• Exercise prompt:
In the text on encoding programming languages with Label Encoder, what value is given for test_size in the call to train_test_split?

• Text for analysis:
Here, We will encode the programming language and create a column/feature that is going to be the target for prediction with the help Label Encoder.

In simple words Label Encoder encodes the target labels with value between 0 and n_classes-1. Know more about Label Encoder.

In [ ]:

from sklearn.preprocessing import LabelEncoder
LE = LabelEncoder().fit(train_df.language)

In [ ]:

train_df["target"] = LE.transform(train_df.language)

In [ ]:

train_df.head()

Out[ ]:

	id	code	language	target
0	14026	var result = testObj1 \| testObj2;\...	c-sharp	3
1	12201	/// Initializes a new instance of ...	c-sharp	3
2	17074	/*\n\n Explanation :- a user gives a Strin...	javascript	8
3	21102	int sum = 0;\n\n for (int i = ...	c-plus-plus	2
4	53065	if (p->data < min)\n\n {\n\n ...	c	1

Splitting the dataset¶

Here we will be splitting out dataset into training, validation and test set

In [ ]:

X_train,X_comb,Y_train,Y_comb = train_test_split(train_df["code"],train_df["target"],test_size=0.3,random_state=0 , shuffle = False)

• Recorded information:
Relaxed structures from a DFT study of the reaction Ta-N + H2O → Ta-OH + H-N of one molecule with one Ta-N bond in amorphous Ta3N5

They can include metastable forms, forms that only their symmetry keeps from distorting, and reference structures, such as a clean host or a free molecule. Many lattices were held, and may come from another functional. Learned potentials proposed many of the starting structures, and made any amorphous part.

A cell of the film after the reaction (2 H, 70 N, 1 O and 42 Ta atoms), relaxed in r2SCAN+rVV10:
115
Lattice="11.4739 -0.0054 -0.1285 -0.0057 10.9407 -0.2157 -0.1286 -0.2214 11.2567" pbc="T T T"
N 1.321 8.001 -0.142
Ta 4.034 4.338 -0.033
Ta 6.966 5.032 0.064
N 3.872 7.158 0.266
N 10.743 3.215 0.448
Ta 2.208 1.664 0.571
Ta 11.004 8.617 0.602
N 10.089 10.356 0.601
N 9.883 7.037 0.909
N 5.728 8.781 0.913
N 6.516 0.553 1.039
N 7.58 3.357 0.995
N 7.113 6.703 1.01
N 2.64 3.501 1.083
Ta 10.649 1.364 1.188
Ta 10.956 5.055 1.185
N 3.43 0.43 1.441
N 5.108 5.015 1.446
N 1.23 5.907 1.546
Ta 2.341 7.513 1.538
Ta 5.169 10.451 1.72
N 0.906 1.069 2.149
Ta 5.301 7.072 2.165
N 0.795 8.915 2.33
N 3.521 8.993 2.427
Ta 2.03 10.48 2.539
Ta 8.445 6.766 2.631
N 9.478 1.717 2.702
N 9.461 4.959 2.709
Ta 2.207 4.614 2.835
Ta 8.307 3.24 2.858
N 0.337 4.039 2.874
N 3.479 6.414 2.968
H 8.632 9.157 3.236
Ta 5.326 4.109 3.258
N 7.806 8.547 3.347
H 7.878 0.282 3.375
N 6.708 5.886 3.361
N 6.526 2.605 3.536
N 3.641 3.291 3.575
N 5.55 10.57 3.635
N 10.195 7.492 3.848
N 5.402 7.809 4.229
O 7.965 0.321 4.347
Ta 3.455 8.347 4.336
Ta 10.744 4.245 4.38
Ta 0.141 8.68 4.401
N 2.118 10.27 4.426
N 10.661 10.411 4.535
Ta 9.929 1.244 4.687
N 8.948 3.367 4.838
N 1.988 4.687 4.829
N 1.776 7.484 4.855
Ta 6.732 9.317 4.923
Ta 5.922 1.274 4.988
N -0.015 2.491 5.132
N 5.136 4.694 5.127
Ta 6.231 6.292 5.431
N 8.167 5.913 5.496
N 4.049 1.664 5.632
Ta 3.512 3.732 5.713
N 11.053 5.493 5.844
Ta 9.7 6.969 5.883
N 8.55 8.827 6.033
N 3.939 9.259 6.004
Ta 1.689 6.049 6.168
Ta 3.102 0.124 6.254
N 6.824 2.491 6.309
N 11.306 8.452 6.289
N 6.532 -0.033 6.419
Ta 9.984 10.101 6.534
N 9.529 1.085 6.584
Ta 7.922 3.985 6.635
N 6.221 8.092 6.679
N 3.538 5.83 6.761
Ta 0.475 2.385 7.032
N 1.499 0.759 7.216
N 1.753 3.8 7.2
N 6.502 5.274 7.301
Ta 7.662 1.177 7.651
N 4.374 3.333 7.84
Ta 4.697 9.003 7.844
N 9.56 7.081 7.931
Ta 7.718 8.51 8.058
N 3.832 -0.021 8.247
N 8.535 3.037 8.176
Ta 4.806 5.211 8.175
N 1.09 6.471 8.238
N 11.225 10.299 8.158
N 8.624 10.271 8.262
Ta 0.191 8.288 8.411
N 11.202 2.976 8.577
N 4.287 7.38 8.857
N 2.008 8.987 8.89
Ta 4.525 1.779 8.983
Ta 0.987 4.653 8.96
Ta 1.7 0.007 9.101
N 6.418 1.188 9.148
N 6.13 9.217 9.159
N 2.665 5 9.841
Ta 9.385 6.552 9.822
N 7.636 7.35 9.76
Ta 10.063 10.564 9.822
Ta 9.756 3.31 9.863
Ta 2.59 7.092 9.905
N 10.437 8.455 9.893
N 2.754 1.592 9.98
N 5.484 5.45 10.077
N 8.436 4.779 10.201
N 10.973 5.089 10.178
Ta 5.779 7.612 10.438
N 9.05 1.309 10.539
N 0.483 0.456 10.716
N 5.164 2.725 10.758
Ta 6.963 1.586 11.081

A cell of the film after the reaction (2 H, 70 N, 1 O and 42 Ta atoms), relaxed in r2SCAN+rVV10:
115
Lattice="11.1977 0.3115 -0.0733 0.3127 11.1717 0.2316 -0.0742 0.232 11.2453" pbc="T T T"
Ta 9.107 6.098 0.243
N 5.843 2.748 0.286
Ta 3.992 8.432 0.324
N 0.789 2.857 0.549
Ta 3.375 5.137 0.601
N 7.159 5.27 0.572
Ta 7.939 0.346 0.725
N 6.831 10.161 1.018
N 1.5 0.563 1.146
N 10.837 7.162 1.118
Ta 11.391 11.118 1.064
N 8.137 7.57 1.337
N 9.761 1.289 1.468
N 4.035 6.693 1.459
N 3.73 3.731 1.84
Ta 2.328 2.343 1.937
Ta 10.39 3.559 1.88
Ta 9.604 8.658 2.026
Ta 5.209 10.521 2.102
N 4.038 1.126 2.224
Ta 5.521 2.583 2.153
N 0.485 9.216 2.204
N 7.185 1.382 2.317
N 9.278 5.151 2.304
N 3.752 9.133 2.283
N 0.813 4.246 2.74
Ta 7.446 5.947 2.694
N 6.372 4.256 2.88
Ta 0.42 6.154 3.109
N 9.093 10.249 3.078
N 2.066 7.094 3.348
Ta 8.987 1.09 3.392
Ta 2.004 9.122 3.373
N 10.42 2.564 3.548
N 6.2 7.403 3.526
Ta 4.221 6.853 3.584
N 9.79 7.598 3.706
N 2.164 2.158 3.835
N 5.42 10.481 4.105
Ta 3.583 0.837 4.323
N 4.1 5.219 4.471
N 5.205 2.246 4.626
N 2.423 10.652 4.597
Ta 0.617 3.433 4.719
Ta 6.732 3.669 4.728
N 8.119 2.295 4.779
N 7.807 5.433 4.762
Ta 6.04 8.887 4.925
Ta 9.699 9.315 4.912
N 0.39 5.704 5.046
N 0.645 8.861 5.041
N 4.184 8.017 5.252
N 10.195 11.357 5.269
Ta 9.506 5.971 5.578
N 7.933 9.289 5.674
N 10.178 4.125 5.834
Ta 0.874 10.804 5.946
N 0.455 1.641 6.132
N 2.025 3.719 6.067
Ta 9.486 2.259 6.197
N 3.388 1.045 6.324
Ta 3.678 4.701 6.256
Ta 0.993 7.31 6.253
N 5.712 4.06 6.451
N 10.234 7.94 6.469
Ta 5.027 2.012 6.695
N 6.525 0.75 6.809
N 5.707 9.229 6.934
N 2.915 6.274 7.103
Ta 4.215 8.023 7.313
N 2.244 8.616 7.287
Ta 2.002 2.199 7.39
N 8.189 3.201 7.384
N 8.703 6.041 7.367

• Response for this exercise:
The value given for test_size is 0.3.